In the Nordic countries small businesses must follow the same working environment rules as big businesses. Now the EU Commission wants to ease the regulations for smaller businesses.

The EU Commission also wants to put political pressure on member states' governments to make sure the EU’s minimum rules in reality turn into maximum rules. The proposal means an about turn of EU’s social policies.

As a result of the economic crisis, the EU is to an increasing degree getting involved in areas which so far have been considered to be national issues. In 2010 the EU Commission was given powers to present views on wage formation in a way which previously would have been unthinkable. The latest initiative was presented during the summit of heads of state and governments at the beginning of December 2011.

In the report ’Minimising regulatory burden for SMEs - Adapting EU regulation to the needs of micro-enterprises’ the Commission proposed that all new EU legislation should make all small and medium sized businesses exempt from the law, unless it is proven that it is necessary for them to be included. If the latter is the case, solutions should be found which are more suited to these businesses and which represent less of a regulatory burden. The report also lists many examples of existing rules for which the Commission wants to make smaller businesses exempt.      

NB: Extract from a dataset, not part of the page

First-principles data

When the (100) surface of LaNiSiN (space group P4/nmm) (9.5 Å film) is calculated with r2SCAN+rVV10, the work function is 3.10 eV.
We ran HSE on a (100)-oriented Cu4Ag3 surface (space group I4/mmm, #139) (5.7 Å thick film) (remark: doubtful: the cells may differ in a second way, such as a distortion that only some of them made, so their differences needn't come from the stated change) and found that its work function is 4.19 eV.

It is important to note that according to the report small and medium-sized businesses make up 99 percent of all companies and represent more than two thirds of all private sector employment. Out of these, 92 percent are so-called micro companies with fewer than 10 staff. Even if exemptions were made only for these companies, it would still affect a lot of workers.

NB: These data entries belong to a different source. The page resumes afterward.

Calculated properties

Task: estimate the r²SCAN+rVV10 result for Rb4Pu3SnTe8 (R-3m).
Answer: orbital-resolved DOS at EF for Pu 6d (eV⁻¹ per Pu atom) 0.12, orbital-resolved DOS at EF for Pu 5f (eV⁻¹ per Pu atom) 3.10, orbital-resolved DOS at EF for Sn 5s (eV⁻¹ per Sn atom) 0.33, orbital-resolved DOS at EF for Sn 5p (eV⁻¹ per Sn atom) 0.012, orbital-resolved DOS at EF for Te 5s (eV⁻¹ per Te atom) 0.003 and orbital-resolved DOS at EF for Te 5p (eV⁻¹ per Te atom) 0.18

Task: estimate the DFT (r2SCAN) result for the Sr-Mg-Au-Zn compound SrMg2Au2Zn2 (R-3m, rhombohedral).
Answer: orbital-resolved DOS at EF for Sr 4d (eV⁻¹ per Sr atom) 0.70, orbital-resolved DOS at EF for Au 5d (eV⁻¹ per Au atom) 0.048 and orbital-resolved DOS at EF for Zn 3d (eV⁻¹ per Zn atom) 0.006

Q: What does DFT (r2SCAN) give for the Mn-Pd-In compound MnPd6In3 (P21/m, monoclinic)?
A: The orbital-resolved DOS at EF for Mn 3d (eV⁻¹ per Mn atom) is 0.19, the orbital-resolved DOS at EF for Pd 4d (eV⁻¹ per Pd atom) is 0.22, the orbital-resolved DOS at EF for In 5s (eV⁻¹ per In atom) is 0.069 and the orbital-resolved DOS at EF for In 5p (eV⁻¹ per In atom) is 0.31.

Task: estimate the DFT (r2SCAN) result for Sc4Ta2C3S3 (C2/c).
Answer: orbital-resolved DOS at EF for Sc 3d (eV⁻¹ per Sc atom) 0.49, orbital-resolved DOS at EF for Ta 5d (eV⁻¹ per Ta atom) 0.88, orbital-resolved DOS at EF for C 2p (eV⁻¹ per C atom) 0.11 and orbital-resolved DOS at EF for S 3p (eV⁻¹ per S atom) 0.067

Task: estimate the DFT (r2SCAN) result for the Mg-Ni-Rh-Zn compound MgNiRhZn (F-43m, cubic).
Answer: orbital-resolved DOS at EF for Ni 3d (eV⁻¹ per Ni atom) 0.67, orbital-resolved DOS at EF for Rh 4d (eV⁻¹ per Rh atom) 0.55 and orbital-resolved DOS at EF for Zn 3d (eV⁻¹ per Zn atom) 0.012

Q: What does DFT (r2SCAN) give for the lithium mercury zinc fluoride Li2HgZnF8 (C2/m, monoclinic)?
A: The orbital-resolved DOS at EF for Hg 5d (eV⁻¹ per Hg atom) is 0.49, the orbital-resolved DOS at EF for Zn 3d (eV⁻¹ per Zn atom) is 0.42 and the orbital-resolved DOS at EF for F 2p (eV⁻¹ per F atom) is 0.25.

Task: estimate the DFT (r2SCAN) result for Y6MnAl2 (P-62m).
Answer: orbital-resolved DOS at EF for Y 4d (eV⁻¹ per Y atom) 0.62, orbital-resolved DOS at EF for Mn 3d (eV⁻¹ per Mn atom) 0.35 and orbital-resolved DOS at EF for Al 3p (eV⁻¹ per Al atom) 0.35

Task: estimate the DFT (r2SCAN) result for the Ti-Ta-In compound Ti6TaIn3 (P21/m, monoclinic).
Answer: orbital-resolved DOS at EF for Ti 3d (eV⁻¹ per Ti atom) 0.78, orbital-resolved DOS at EF for Ta 5d (eV⁻¹ per Ta atom) 0.51, orbital-resolved DOS at EF for In 5s (eV⁻¹ per In atom) 0.008 and orbital-resolved DOS at EF for In 5p (eV⁻¹ per In atom) 0.14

Many EU rules are extremely complicated and it is of course good if those which are not needed are abandoned. 

Reactions to the report, however, show it could be difficult to reach agreement on which rules are unnecessary. The report covers all types of legislation, but trade unions both on an EU-wide level and in the Nordic region are worried that the Commission is targeting legislation linked to workers’ rights - most notably legislation on health and safety at work. Nearly half of the Commission’s examples of regulations which can be loosened up belong here. The general view in the Nordic countries is that employees in small companies should have the same protection as other employees. 

Yet even if the proposal becomes reality, the Nordic countries would not be obliged to implement it, because the EU’s labour standards are always minimum rules. It is clearly stated in the EU treaty that member states can keep or introduce more far-reaching protective measures. So to ensure the proposed strategy is efficient, it will not be enough to introduce special rules for small businesses on an EU level. Therefore the strategy’s second stage is to execute political pressure to prevent member states from engaging in so-called gold plating. The Commission will publish an annual 'scoreboard' which will show which member states go beyond the EU’s minimum rules, a kind of tacit criticism. The Commission will also work with the member states to help them, as it writes, refrain from introducing stricter requirements than the EU legislation does.

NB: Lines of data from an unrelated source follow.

DFT results

| compound | space group | system | functional | remark | result |
|---|---|---|---|---|---|
| BaSrMgAs2 | Cmc21 | holes | r2SCAN with spin–orbit coupling | - | (PF/τ)_max (300 K) 6.2 ×10¹⁰ W/(m K² s); (PF/τ)_max (600 K) 17 ×10¹⁰ W/(m K² s); (PF/τ)_max (900 K) 27 ×10¹⁰ W/(m K² s) |
| orthorhombic Bi3 Sr2 | Pnna | conduction-band electrons | r2SCAN with spin–orbit coupling | The undoped crystal's own electrons and holes change the coefficient by 10 μV/K or more up to 10²¹ per cm³ at 300 K, up to 10²¹ at 600 K and up to 10²¹ at 900 K, and the second set's often at heavier doping and lower temperature too. Those values hang on the overlap, and on giving electrons and holes the same relaxation time. r2SCAN can close a real gap. HSE06 gives these bands no gap | (PF/τ)_max (300 K) 0.75 ×10¹⁰ W/(m K² s); (PF/τ)_max (600 K) 2.2 ×10¹⁰ W/(m K² s); (PF/τ)_max (900 K) 3.9 ×10¹⁰ W/(m K² s) |
| hexagonal Ca1 Hg1 Sn1 | P63mc | mobile holes (h⁺) | r2SCAN with spin–orbit coupling | The undoped crystal's own electrons and holes change the coefficient by 10 μV/K or more up to 10²⁰ per cm³ at 300 K, up to 10²⁰ at 600 K and up to 10²⁰ at 900 K, and the second set's often at heavier doping and lower temperature too. Those values, of which some even have their sign reversed, hang on the overlap, and on giving electrons and holes the same relaxation time. r2SCAN can close a real gap. HSE06 gives these bands no gap | (PF/τ)_max (300 K) 1.6 ×10¹⁰ W/(m K² s); (PF/τ)_max (600 K) 5.7 ×10¹⁰ W/(m K² s); (PF/τ)_max (900 K) 11 ×10¹⁰ W/(m K² s) |
| rhombohedral Ga2 O7 Sb2 Sr1 | R32 | conduction-band electrons | HSE06 with spin–orbit coupling | - | (PF/τ)_max (300 K) 15 ×10¹⁰ W/(m K² s); (PF/τ)_max (600 K) 28 ×10¹⁰ W/(m K² s); (PF/τ)_max (900 K) 38 ×10¹⁰ W/(m K² s) |
| orthorhombic Br1 Dy1 S1 | Pmmn | conduction-band electrons | HSE | - | (PF/τ)_max (300 K) 21 ×10¹⁰ W/(m K² s); (PF/τ)_max (600 K) 57 ×10¹⁰ W/(m K² s); (PF/τ)_max (900 K) 88 ×10¹⁰ W/(m K² s) |
| cubic zirconium pyrophosphate | Pa-3 | conduction-band electrons | HSE06 with spin–orbit coupling | - | (PF/τ)_max (300 K) 11 ×10¹⁰ W/(m K² s); (PF/τ)_max (600 K) 21 ×10¹⁰ W/(m K² s); (PF/τ)_max (900 K) 23 ×10¹⁰ W/(m K² s) |
| tetragonal ordered ZnSn0.5Si0.5P2 | I-4 | conduction-band electrons | r2SCAN with spin–orbit coupling | - | max. power factor/τ (Seebeck magnitude ≥ 100 μV/K, T = 300 K) 2.7 ×10¹⁰ W/(m K² s) |
| ZnGaAlTe2Se2 | P1 | electrons | HSE06 with spin–orbit coupling | - | max. power factor/τ (Seebeck magnitude ≥ 100 μV/K, T = 300 K) 5.4 ×10¹⁰ W/(m K² s) |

So what happens now? According to the summit’s press release all heads of state and governments supported the report. But if there actually is to be any exemptions for small businesses through for instance different working environment directives, the Commission must first of all present a concrete proposal for changes which later must gain a sufficient majority in both the Council and in the European Parliament. The fact that the prime ministers of Denmark, Finland and Sweden supported the report does not necessarily mean they are prepared to abandon the Nordic tradition on working environments. Sweden’s minister of enterprise is indeed a driving force behind the EU’s work to simplify regulations for businesses, but this covers all kinds of legislation. And the word from the Swedish Ministry of Labour is that working environment legislation will continue to protect employees in small and large businesses alike.